Author Translated by Winston Awarded Nobel Prize in Literature

Lauren RubensteinOctober 10, 20193min
Mellon Mays presentatons July 23, 2015.
Krishna Winston, the Marcus L. Taft Professor of German Language and Literature is coordinator of the Mellon Mays Undergraduate Fellowship Program.
Krishna Winston, the Marcus L. Taft Professor of German Language and Literature, Emerita.

For the second time, an author whose work Krishna Winston, the Marcus L. Taft Professor of German Language and Literature, Emerita, translated, has won the Nobel Prize in Literature.

The 2019 Nobel Prize in Literature was awarded to Austrian author Peter Handke on October 10 “for an influential work that with linguistic ingenuity has explored the periphery and the specificity of human experience,” according to the Nobel committee. Handke has become “one of the most influential writers in Europe after the Second World War,” the committee said.

Winston, who specializes in literary translation, began translating Handke after his long-time English translator, Ralph Manheim, died.
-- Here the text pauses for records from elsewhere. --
{"formula": "shandite-type Rh3Tl2S2", "case": "r²SCAN geometry", "xc": "r2SCAN + Boltzmann transport with a constant mean free path", "remark": "this method missed its lab check", "nH(295 K) from the magnitude of the mean Hall coefficient [×10²² cm⁻³]": 1.12, "Hall mobility at 295 K normalized to a 1 nm mean free path [cm2/V·s]": 2.88}
{"formula": "tetragonal LaAuAl3", "sg": "I4mm", "case": "r²SCAN geometry", "xc": "r2SCAN+SOC + Boltzmann transport with a constant mean free path", "remark": "the same calculation in r2SCAN missed its lab check", "nH(295 K) from the magnitude of the mean Hall coefficient [×10²² cm⁻³]": 1.92, "Hall mobility at 295 K normalized to a 1 nm mean free path [cm2/V·s]": 1.41}
{"formula": "Y3Ru", "sg": "Pnma", "case": "r2SCAN structure, axes c < a < b", "xc": "PBEsol + Boltzmann transport with a constant mean free path", "remark": "the same calculation in r2SCAN missed its lab check", "nH(295 K) from the magnitude of the mean Hall coefficient [×10²² cm⁻³]": 1.95, "Hall mobility at 295 K normalized to a 1 nm mean free path [cm2/V·s]": 0.908}
{"formula": "rhombohedral La2Rh7", "sg": "R-3m", "case": "r²SCAN geometry", "xc": "HSE06 + Boltzmann transport with a constant mean free path", "remark": "the same calculation in r2SCAN missed its lab check; so anisotropic that a polycrystal's value can lie far from the mean", "nH(295 K) from the magnitude of the mean Hall coefficient [×10²² cm⁻³]": 5.28, "Hall mobility at 295 K normalized to a 1 nm mean free path [cm2/V·s]": 0.909}
{"formula": "tetragonal SrNi2As2", "sg": "I4/mmm", "case": "r²SCAN geometry", "xc": "r2SCAN+SOC + Boltzmann transport with a constant mean free path", "remark": "the same calculation in r2SCAN missed its lab check; so anisotropic that a polycrystal's value can lie far from the mean", "nH(295 K) from the magnitude of the mean Hall coefficient [×10²² cm⁻³]": 83.6, "Hall mobility at 295 K normalized to a 1 nm mean free path [cm2/V·s]": 0.0620}
{"formula": "skutterudite LaOs4As12", "case": "r²SCAN geometry", "xc": "r2SCAN + Boltzmann transport with a constant mean free path", "remark": "this method missed its lab check", "nH(295 K) from the magnitude of the mean Hall coefficient [×10²² cm⁻³]": 0.357, "Hall mobility at 295 K normalized to a 1 nm mean free path [cm2/V·s]": 5.59}
{"formula": "orthorhombic TaRh2", "sg": "Pnma", "case": "at the r2SCAN equilibrium geometry, lattice constants ordered b < a < c", "xc": "r2SCAN + Boltzmann transport with a constant mean free path", "remark": "this method missed its lab check", "nH(295 K) from the magnitude of the mean Hall coefficient [×10²² cm⁻³]": 0.840, "Hall mobility at 295 K normalized to a 1 nm mean free path [cm2/V·s]": 3.16}
{"formula": "Zr4CuP", "sg": "P4/mcc", "case": "r2SCAN structure", "xc": "PBEsol + Boltzmann transport with a constant mean free path", "remark": "the same calculation in r2SCAN missed its lab check", "nH(295 K) from the magnitude of the mean Hall coefficient [×10²² cm⁻³]": 4.32, "Hall mobility at 295 K normalized to a 1 nm mean free path [cm2/V·s]": 0.881}
{"formula": "orthorhombic Ir2Si", "sg": "Pnma", "case": "at the r2SCAN equilibrium geometry, lattice constants ordered b < a < c", "xc": "r2SCAN + Boltzmann transport with a constant mean free path", "remark": "this method missed its lab check; the bands' parts of the mean Hall coefficient nearly cancel, so unequal scattering could change even its sign", "nH(295 K) from the magnitude of the mean Hall coefficient [×10²² cm⁻³]": 22.4, "Hall mobility at 295 K normalized to a 1 nm mean free path [cm2/V·s]": 0.160}
{"formula": "orthorhombic MoCoB", "sg": "Pnma", "case": "at the r2SCAN equilibrium geometry, lattice constants ordered b < a < c", "xc": "r2SCAN+SOC + Boltzmann transport with a constant mean free path", "remark": "the same calculation in r2SCAN missed its lab check", "nH(295 K) from the magnitude of the mean Hall coefficient [×10²² cm⁻³]": 1.34, "Hall mobility at 295 K normalized to a 1 nm mean free path [cm2/V·s]": 1.30}
{"formula": "tetragonal La2MgCu2", "sg": "P4/mbm", "case": "r²SCAN geometry", "xc": "HSE06 + Boltzmann transport with a constant mean free path", "remark": "the same calculation in r2SCAN missed its lab check", "nH(295 K) from the magnitude of the mean Hall coefficient [×10²² cm⁻³]": 8.53, "Hall mobility at 295 K normalized to a 1 nm mean free path [cm2/V·s]": 0.445}
{"formula": "C15 Al2Ca", "case": "r²SCAN geometry", "xc": "LAK + Boltzmann transport with a constant mean free path", "remark": "the same calculation in r2SCAN missed its lab check", "nH(295 K) from the magnitude of the mean Hall coefficient [×10²² cm⁻³]": 1.98, "Hall mobility at 295 K normalized to a 1 nm mean free path [cm2/V·s]": 2.69}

Computed values

Crystal	Symmetry	Case	Theory	Remark	Result
amorphous HfO2 surface bearing 6.7 OH groups per nm²	-	reaction O-H* + Hf(NMe2)4 → O-Hf(NMe2)3* + HNMe2 (Hf(NMe2)4 = tetrakis(dimethylamido)hafnium) at a full inhibitor layer of ethanethiol (bound by EtSH + OH* → C2H5S* + H2O; 3.3 per nm²), less one molecule per cell,, cell footprint 1.19 nm², gas pressure set to 10 Pa	transition-state theory on optB88-vdW//r2SCAN+rVV10	not checked against measurements; an unconfirmed saddle; one patch of a glass that a learned potential made; with estimated vibrations	log10 k_fwd (k_fwd in s⁻¹, adsorbed reactant) at 250 °C 10.6; log10 of the reverse rate constant in s⁻¹ at 250 °C 11.8; log10 γ (γ = reaction probability per collision) at 250 °C 0.0
SiH2I2* on the Si-terminated RhSi(011) surface (MnP structure type, axes b < a < c)	-	-	rev-vdW-DF2	some starts fell apart, so it may be short-lived	ZPE change on adsorption -0.02 eV; q_Bader(ads) 0.09 e; work-function difference between the surface with and without the adsorbate, one adsorbate per 1.58 nm² -0.40 eV; maximum harmonic vibrational wavenumber of the adsorbate 2161 cm⁻¹
clean Si(111)-2×2 with adatoms	-	band of the umbrella of SiH3 bonded to Si (one mode per cell) at the reacting site after the step Si2H6(g) → Si2H5* + H* (at an adatom and the nearest rest atom (bare Si and bare Si)), 1.5 nm² cell	rev-vdW-DF2	the product may have lower forms	harmonic vibrational frequency 837 cm⁻¹
a free-standing (11-20) film of 10 cation layers cut from wurtzite (P63mc) AlN	-	with 4 H2O taken up on each face per 27 Å² cell	one-shot HSE06 on r2SCAN+rVV10 orbitals and geometries	not checked against measurements; some molecules are loosely bound and turn easily; sensitive to the arrangement of H; the k-mesh can miss a band edge	average bulk-based EA of the two surfaces 2.10 eV
cyclo-C(CHCH2)CHCHCHCH adsorbed on the Al/Co-terminated CoAl(110) surface	-	-	r2SCAN+rVV10//rev-vdW-DF2	the same calculation in rev-vdW-DF2 missed its lab check; the slab's lower magnetic state isn't used	reaction energy of formation from gaseous CH4 and gaseous H2 6.68 eV
isolated neutral V–Tc atom pair	-	most stable electronic state found, E = 0 for the dissociated atoms	scalar-relativistic LDA	not checked against measurements	energy relative to the separated atoms at R = 0.25 Å 10133.1 eV; energy relative to the separated atoms at R = 0.3 Å 6713.5 eV; energy relative to the separated atoms at R = 0.35 Å 4477.4 eV; energy relative to the separated atoms at R = 0.4 Å 3113.7 eV; energy relative to the separated atoms at R = 0.45 Å 2234.8 eV; energy relative to the separated atoms at R = 0.5 Å 1637.7 eV
amorphous InGaZnO_x (In/Ga/Zn molar ratio 1/1/4)	-	O atom (bonded to 3 In and 1 Zn; 3.75 Å from the defect) at interstitial H (charge -1; as a hydroxyl; nearest metals Ga at 2.5 Å, In at 2.5 Å, In at 2.6 Å, In at 2.7 Å and Zn at 2.8 Å)	r²SCAN	not checked against measurements; a learned potential made the glass; it may ionize in a larger cell; metals trap two of the electrons, and in HSE06 such forms are almost never as stable as charge +1; includes a lasting rearrangement of the glass; without the cell's charged background, about 0.2 eV higher per unit of positive charge; with the core hole its sign may differ	O 1s XPS binding energy shift (initial-state approximation) referenced to the mean of all O sites in the defect-free film 0.13 eV; initial-state O 1s core-level binding energy shift relative to the same atom in the defect-free structure 0.12 eV
tetragonal (P42/nmc) ZrO2 with Ga on 6.25% of the cation sites and compensating vacancies on 1.56% of the O sites	-	clamped to the polar phase's (001) plane at +1% biaxial strain, in its own lowest orientation, one quasi-random Zr30Ga2O63 cell	r2SCAN+rVV10	the tetragonal cell is distorted, and is tetragonal only on average	crystallographic density 5.896 g cm⁻³; effective polar-mode frequency 224 cm⁻¹
4H-SiC	P63mc	interstitial Mo, net spin 1 μB at charge +1 and 0 μB at charge 0	HSE06 + one-dimensional multiphonon theory	other routes probably dominate; depends on where the coupling is taken; such values missed their lab check badly, and real capture can be far faster	σn (direct multiphonon, 300 K, q = +1) 2.9e-20 cm²; σn (direct multiphonon, 150 K, q = +1) 3.2e-20 cm²; σn (direct multiphonon, 450 K, q = +1) 4.2e-20 cm²; direct multiphonon electron capture coefficient at 300 K for the defect in charge state +1 5.7e-13 cm³/s; thermal activation energy of σn near 300 K, electron capture at q = +1 0.01 eV
Ir(111) with one fcc-bound O atom per four top-layer Ir atoms (2×2 periodicity)	-	F atom (bonded to Ir of the surface) of reacted hexafluorobutadiene (split into F (on Ir) and C4F5 (on Ir and O)), 0.98 nm⁻² coverage	PBEsol ΔSCF on r2SCAN+rVV10 geometries	not checked against measurements; other products may be lower	F 1s BE shift (adsorbate-free surface's work function added, ref. C-bound F in C4F6 gas, 1.31 Å from its non-H neighbor) -6.73 eV
Ge	Fd-3m	stretched along [210], otherwise unconstrained	HSE06 on r2SCAN geometries	on a coarse k-mesh that may miss the band edges	energy gap Eg at the strain of maximum r2SCAN stress 0.00 eV
gas-phase reaction C5F10O⁻ → CF3C(O)C(CF3)2⁻ + F	-	parent molecule: perfluoro(3-methyl-2-butanone)	ωB97M-V//ωB97X-D3(BJ)	not checked against measurements	fragmentation energy at 0 K 1.87 eV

She has published many translations of Handke’s works, including Essay on the Jukebox (1994), My Year in the No-Man’s-Bay (1998), On a Dark Night I Left My Silent House (2000), Crossing the Sierra de Gredos (2007), Don Juan: His Own Story (2010), The Moravian Night (2016), and The Great Fall (2018). She is currently working on several new translations of Handke’s work.

Winston was also the English-language translator for German author Günter Grass, who won the Nobel Prize in Literature in 1999.

In all, Winston, who specializes in literary translation from German, has translated over 35 works of fiction and nonfiction from authors including Handke, Grass, Johann Wolfgang von Goethe, Christoph Hein, Golo Mann, Rainer Werner Fassbinder, Hans Jonas, and Werner Herzog. Winston has received three major literary prizes for her translations. In 2017 she received the Bundesverdienstkreuz am Bande (Order of Merit) from the President of the Federal Republic of Germany for her contributions to the understanding and dissemination of German culture.

During her nearly five decades at Wesleyan, Winston has supervised numerous undergraduate honors theses that involve translation of entire works or collections of essays and short stories. Though she technically retired at the end of the 2018–19 academic year, she is teaching a course titled “The Simple Life” this fall.

Winston also is professor emerita in the College of the Environment.